WHAT THE TASK ASKS — Please count the lines in the listing below where the word "neutral" appears. Give the number only.

[Opening INFORMATION SHOWN section]

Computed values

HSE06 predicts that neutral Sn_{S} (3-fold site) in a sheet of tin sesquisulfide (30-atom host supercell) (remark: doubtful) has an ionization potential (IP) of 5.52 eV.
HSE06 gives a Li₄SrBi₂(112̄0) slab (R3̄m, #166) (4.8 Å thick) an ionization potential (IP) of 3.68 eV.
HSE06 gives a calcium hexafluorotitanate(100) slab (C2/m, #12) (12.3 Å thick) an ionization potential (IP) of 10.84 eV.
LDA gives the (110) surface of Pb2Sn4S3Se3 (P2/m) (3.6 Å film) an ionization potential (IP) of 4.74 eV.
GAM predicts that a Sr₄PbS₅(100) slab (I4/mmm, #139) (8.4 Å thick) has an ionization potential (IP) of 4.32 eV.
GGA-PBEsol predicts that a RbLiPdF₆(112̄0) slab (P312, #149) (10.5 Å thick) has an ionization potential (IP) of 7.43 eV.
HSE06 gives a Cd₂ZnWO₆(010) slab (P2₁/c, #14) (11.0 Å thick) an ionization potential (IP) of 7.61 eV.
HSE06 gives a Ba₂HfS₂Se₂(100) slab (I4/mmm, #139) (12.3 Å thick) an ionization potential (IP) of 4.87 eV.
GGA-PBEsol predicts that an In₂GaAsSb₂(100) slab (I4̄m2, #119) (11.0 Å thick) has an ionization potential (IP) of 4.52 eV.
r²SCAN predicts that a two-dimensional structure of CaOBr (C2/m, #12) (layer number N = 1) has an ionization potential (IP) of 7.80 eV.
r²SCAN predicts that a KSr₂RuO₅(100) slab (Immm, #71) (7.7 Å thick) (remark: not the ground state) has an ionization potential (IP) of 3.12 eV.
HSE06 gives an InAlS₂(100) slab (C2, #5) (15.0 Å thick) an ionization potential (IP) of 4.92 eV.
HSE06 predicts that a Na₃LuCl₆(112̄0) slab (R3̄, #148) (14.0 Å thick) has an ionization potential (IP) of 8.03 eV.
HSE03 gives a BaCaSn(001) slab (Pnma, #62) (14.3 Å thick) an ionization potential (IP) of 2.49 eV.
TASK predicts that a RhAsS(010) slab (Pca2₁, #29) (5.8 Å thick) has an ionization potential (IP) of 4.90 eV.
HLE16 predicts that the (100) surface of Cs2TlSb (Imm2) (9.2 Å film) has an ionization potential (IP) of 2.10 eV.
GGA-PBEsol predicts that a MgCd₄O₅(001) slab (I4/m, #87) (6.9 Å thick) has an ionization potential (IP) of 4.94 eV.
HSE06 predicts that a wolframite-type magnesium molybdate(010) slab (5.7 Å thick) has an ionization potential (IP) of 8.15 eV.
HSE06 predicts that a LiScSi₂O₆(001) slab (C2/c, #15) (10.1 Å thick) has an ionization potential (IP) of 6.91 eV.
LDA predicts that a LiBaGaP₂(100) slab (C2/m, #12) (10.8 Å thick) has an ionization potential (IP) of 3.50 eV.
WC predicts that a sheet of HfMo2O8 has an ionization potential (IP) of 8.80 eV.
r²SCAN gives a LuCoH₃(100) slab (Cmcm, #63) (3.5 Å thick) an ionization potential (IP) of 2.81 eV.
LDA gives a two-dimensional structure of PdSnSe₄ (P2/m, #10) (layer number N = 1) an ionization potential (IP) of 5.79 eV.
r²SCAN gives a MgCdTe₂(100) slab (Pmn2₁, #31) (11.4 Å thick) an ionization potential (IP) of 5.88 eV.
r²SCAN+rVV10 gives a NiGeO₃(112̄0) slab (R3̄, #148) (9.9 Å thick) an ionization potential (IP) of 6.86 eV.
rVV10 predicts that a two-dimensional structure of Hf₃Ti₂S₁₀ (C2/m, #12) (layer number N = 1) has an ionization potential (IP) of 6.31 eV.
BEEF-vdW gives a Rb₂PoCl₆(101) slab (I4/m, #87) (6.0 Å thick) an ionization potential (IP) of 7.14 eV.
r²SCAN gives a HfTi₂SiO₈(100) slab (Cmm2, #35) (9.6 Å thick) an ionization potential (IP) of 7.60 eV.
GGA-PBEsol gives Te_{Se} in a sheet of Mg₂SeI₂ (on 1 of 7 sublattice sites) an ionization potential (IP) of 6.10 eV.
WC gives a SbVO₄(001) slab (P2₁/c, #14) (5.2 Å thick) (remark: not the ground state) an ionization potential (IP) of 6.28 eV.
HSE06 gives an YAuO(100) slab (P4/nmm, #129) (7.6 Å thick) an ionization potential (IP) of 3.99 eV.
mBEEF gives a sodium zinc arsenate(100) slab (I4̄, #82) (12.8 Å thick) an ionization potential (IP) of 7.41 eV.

[Closing INFORMATION SHOWN section]
[Opening INFORMATION SHOWN section]

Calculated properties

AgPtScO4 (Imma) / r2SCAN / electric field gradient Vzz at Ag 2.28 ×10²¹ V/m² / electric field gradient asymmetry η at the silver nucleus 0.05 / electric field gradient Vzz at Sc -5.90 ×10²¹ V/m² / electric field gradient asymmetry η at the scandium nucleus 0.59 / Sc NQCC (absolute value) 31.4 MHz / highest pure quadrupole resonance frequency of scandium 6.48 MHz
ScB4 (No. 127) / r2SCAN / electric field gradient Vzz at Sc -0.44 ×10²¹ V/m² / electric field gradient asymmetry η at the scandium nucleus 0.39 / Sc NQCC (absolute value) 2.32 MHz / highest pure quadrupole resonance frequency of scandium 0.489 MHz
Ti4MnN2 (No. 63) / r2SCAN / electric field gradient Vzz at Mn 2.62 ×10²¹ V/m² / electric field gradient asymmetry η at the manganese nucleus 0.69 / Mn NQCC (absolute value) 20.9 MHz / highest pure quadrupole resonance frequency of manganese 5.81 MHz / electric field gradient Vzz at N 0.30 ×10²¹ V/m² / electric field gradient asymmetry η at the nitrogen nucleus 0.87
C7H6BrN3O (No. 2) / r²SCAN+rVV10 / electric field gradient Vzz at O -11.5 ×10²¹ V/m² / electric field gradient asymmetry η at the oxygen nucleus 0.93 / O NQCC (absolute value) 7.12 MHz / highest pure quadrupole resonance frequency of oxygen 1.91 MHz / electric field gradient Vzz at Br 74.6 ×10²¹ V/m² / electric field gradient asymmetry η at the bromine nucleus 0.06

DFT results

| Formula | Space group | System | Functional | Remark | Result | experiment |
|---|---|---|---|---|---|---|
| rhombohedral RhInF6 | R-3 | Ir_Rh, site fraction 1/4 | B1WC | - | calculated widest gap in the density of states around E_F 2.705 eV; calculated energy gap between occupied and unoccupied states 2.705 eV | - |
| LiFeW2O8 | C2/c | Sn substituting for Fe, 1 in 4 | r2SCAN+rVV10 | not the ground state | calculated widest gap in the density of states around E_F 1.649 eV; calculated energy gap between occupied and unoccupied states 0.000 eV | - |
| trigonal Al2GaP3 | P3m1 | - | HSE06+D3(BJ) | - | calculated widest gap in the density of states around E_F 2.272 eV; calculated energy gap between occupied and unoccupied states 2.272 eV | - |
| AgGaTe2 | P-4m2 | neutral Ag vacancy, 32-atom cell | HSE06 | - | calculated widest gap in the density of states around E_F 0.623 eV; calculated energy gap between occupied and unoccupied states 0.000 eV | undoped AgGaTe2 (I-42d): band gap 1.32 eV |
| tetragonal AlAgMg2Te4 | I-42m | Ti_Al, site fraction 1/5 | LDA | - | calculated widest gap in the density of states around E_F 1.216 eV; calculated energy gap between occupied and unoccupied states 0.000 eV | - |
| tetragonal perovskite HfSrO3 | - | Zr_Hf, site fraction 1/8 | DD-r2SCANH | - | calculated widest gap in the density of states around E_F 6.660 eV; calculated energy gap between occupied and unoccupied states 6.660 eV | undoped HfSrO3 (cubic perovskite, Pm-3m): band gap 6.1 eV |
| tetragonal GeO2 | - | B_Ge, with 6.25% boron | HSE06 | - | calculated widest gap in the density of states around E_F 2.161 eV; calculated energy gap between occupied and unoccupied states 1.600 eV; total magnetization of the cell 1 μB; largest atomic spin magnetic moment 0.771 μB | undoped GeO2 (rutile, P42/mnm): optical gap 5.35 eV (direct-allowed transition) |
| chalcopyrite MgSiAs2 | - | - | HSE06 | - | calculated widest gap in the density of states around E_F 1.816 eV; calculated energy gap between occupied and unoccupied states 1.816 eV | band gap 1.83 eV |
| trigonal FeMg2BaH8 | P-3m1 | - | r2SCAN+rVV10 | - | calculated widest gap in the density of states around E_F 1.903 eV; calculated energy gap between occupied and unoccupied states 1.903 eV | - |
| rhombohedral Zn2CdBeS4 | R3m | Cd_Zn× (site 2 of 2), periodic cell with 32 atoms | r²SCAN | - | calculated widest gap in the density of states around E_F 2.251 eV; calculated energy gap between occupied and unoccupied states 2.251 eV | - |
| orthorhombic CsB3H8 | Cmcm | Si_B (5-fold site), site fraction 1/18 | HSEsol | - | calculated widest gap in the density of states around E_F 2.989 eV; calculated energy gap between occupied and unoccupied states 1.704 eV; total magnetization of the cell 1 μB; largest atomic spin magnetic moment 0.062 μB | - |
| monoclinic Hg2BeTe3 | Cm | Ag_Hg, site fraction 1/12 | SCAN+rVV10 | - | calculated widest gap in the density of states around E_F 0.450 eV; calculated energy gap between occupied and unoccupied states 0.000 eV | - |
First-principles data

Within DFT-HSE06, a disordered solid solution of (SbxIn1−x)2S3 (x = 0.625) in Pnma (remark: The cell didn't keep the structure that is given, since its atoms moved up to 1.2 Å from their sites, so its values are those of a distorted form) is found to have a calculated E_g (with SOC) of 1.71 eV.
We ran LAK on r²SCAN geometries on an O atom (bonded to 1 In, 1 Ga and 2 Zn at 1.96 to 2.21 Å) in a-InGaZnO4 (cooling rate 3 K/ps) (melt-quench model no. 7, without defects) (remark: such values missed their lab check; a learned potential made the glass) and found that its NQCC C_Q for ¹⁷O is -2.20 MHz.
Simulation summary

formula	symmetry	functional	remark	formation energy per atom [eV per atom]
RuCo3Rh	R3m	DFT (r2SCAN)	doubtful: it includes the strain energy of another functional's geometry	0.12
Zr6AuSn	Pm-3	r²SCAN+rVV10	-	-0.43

[Closing INFORMATION SHOWN section]

TASK RESPONSE — 2